Joel Olson • February 13, 2017

Lawyer Costs: We estimate that it’s about $1500. This includes all the legal fees, title insurance, etc. This is not

something we charge, it’s just an estimate of what your lawyer will charge.


Property Transfer Tax: This is a tax applicable in both British Columbia and Ontario. The tax is charged as 1% of

the first $200,000 of the purchase price and 2% of the balance of the purchase price. If you have never owned

property anywhere in the world, you will probably qualify for an exemption on this. In the case of two people buying

a home, we have a strategy where you may also be exempt on your next house. This will save you thousands, so

be sure to make sure we have talked about this, if we haven’t already.

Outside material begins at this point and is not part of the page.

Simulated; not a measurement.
{"formula": "CsUPo2", "space_group": "P6_3/mmc", "property": "electric field gradients and quadrupole couplings", "method": {"name": "r²SCAN+rVV10", "program": "dft", "known_error": "In our tests on 74 crystals, none a known magnet or with a U, 83 quadrupole couplings lay typically 10% from the measured ones, but small ones can be far off, and in four salts with nearly degenerate d orbitals Fe's Mössbauer splittings were mostly 1.6 to 3 times too large."}, "notes": ["The gradients are for atoms at rest. Vzz is the tensor's principal value of largest size. A coupling is the size of eQVzz/h, for the isotope's tabulated quadrupole moment Q (Stone, IAEA, INDC(NDS)-0833, 2021).", "Spin–orbit coupling is left out, which can move the gradients at and beside U and Po. In our tests it moved some heavy elements' by next to nothing, and Bi's in Bi₂Se₃ by over half.", "We haven't compared a gradient at Po with measurement, so the known error doesn't cover it.", "The gradients are those of the magnetic state, whose order, uneven filling of the orbitals or slight distortion can give a site a gradient or an asymmetry that the structure's symmetry forbids. Where it makes a site's atoms differ, the largest is given. An NQR line leaves out the hyperfine field of that order, which would split it.", "The remaining notes are on the crystal's structure and ground state.", "Nearly all the compounds of Po from which the hull is built are copies of like elements' compounds, so a missing competing phase is likelier than usual.", "A partly filled 5f shell has several states in r²SCAN, and a calculation can end in one that is up to 0.1 eV per atom above the lowest, with another gap and another ranking of the magnetic orders.", "The ground state's moments on uranium are the spins alone, without the orbital moments that spin–orbit coupling brings. The real moments on uranium, and their order, may be quite different, or they may vanish.", "Without spin–orbit coupling, the gap in r²SCAN+rVV10 of a compound of Pb, Bi or Po can be far wider than the real one, as it is in PbTe and Bi₂Te₃.", "With spin–orbit coupling a gap in r²SCAN+rVV10 is usually too narrow, so it needn't be nearer the real one than the gap without.", "r²SCAN+rVV10 can choose the wrong magnetic order, or give one to a crystal that really has none."], "caution": "The crystal's structure or ground state is in some doubt; see the notes after the results.", "values": {"sites": {"Cs": {"Vzz_1e21_V_per_m2": -8.25, "asymmetry": 0.0, "Vzz_axis": "along c", "isotope": "133Cs", "quadrupole_coupling_size_MHz": 0.685, "highest_NQR_line_MHz": 0.147}, "U": {"Vzz_1e21_V_per_m2": null}, "Po": {"Vzz_1e21_V_per_m2": 0.094, "asymmetry": 0.0}}}, "structure": {"cell": {"a": 4.734, "c": 18.113}, "sites": [["Cs", "2c", "1/3", "2/3", 0.25], ["U", "2a", 0, 0, 0], ["Po", "4f", "1/3", "2/3", 0.6001]], "relaxed_in": "r²SCAN+rVV10", "starting_structure": "a guess, made by putting other elements into another crystal's structure, with its cell estimated from like compounds, by learned potentials and a fit to DFT's volumes"}, "ground_state": {"method": "r²SCAN+rVV10", "program": "dft", "energy_above_hull_meV_per_atom": 0, "magnetic_order": "ferromagnetic", "kind_of_order_is_decided_in_this_method": false}, "notes_on_the_results": {"notes": ["In 10²¹ V/m², Vzz comes out as +0.47 (asymmetry 0.00) at U. That isn't given as a value, since the f shell may be partly filled, and this calculation can't be relied on for which of its orbitals are filled.", "The remaining notes are on the crystal's structure and ground state.", "The magnetic order is undecided, since the lowest states are too close to rank with confidence.", "The gap depends on the order: in r²SCAN+rVV10 and on the same k-points, another state, with opposed spins and no net moment, has a gap that is 0.07 eV wider.", "The magnetic order is in doubt, since the runs that ranked the orders may have filled the orbitals differently."]}, "run_times": {"this_property": ["r²SCAN+rVV10 single point with electric field gradients (8 atoms, 128 k-points, spin-polarised): 10 min on 4 vCPUs (Intel Xeon)."]}}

Here’s some more information on Property Transfer Taxes: http://www2.gov.bc.ca/gov/content/taxes/property-

taxes/property-transfer-tax/understand/exemptions


Property Tax: You will have to pay the seller back for any property taxes they have paid. For example if the owner

paid $2000 in July, and you buy in December, you will have to pay $1000 back. A very confusing part of this can be

if the lender is paying your property taxes. In this case, upon starting the loan they will begin collecting for the next

tax year. With most tax years beginning in July, there is a strong possibility that when you buy a home you will be

behind in the tax year. As a result, you can expect that your property tax payments will reflect that in the coming

year. If you are less than four months until property taxes are due, you will have to pay your property taxes upfront

at the lawyer at the time of closing.


CMHC or Default Insurance Fee: You will see this on your documents at the lawyer. This is not a cost you have to

pay, it is added to your mortgage. There is no way around it, as the government adds this to every mortgage where

less than 20% is put down as a down payment. This insurance protects the lender so that if you default on your

payments, the government pays back the money the lender has lost. This is not to be confused with house

insurance or life and disability insurance.


Lender and Broker Fees: These are fees charged by the lender and deducted from the money you are getting.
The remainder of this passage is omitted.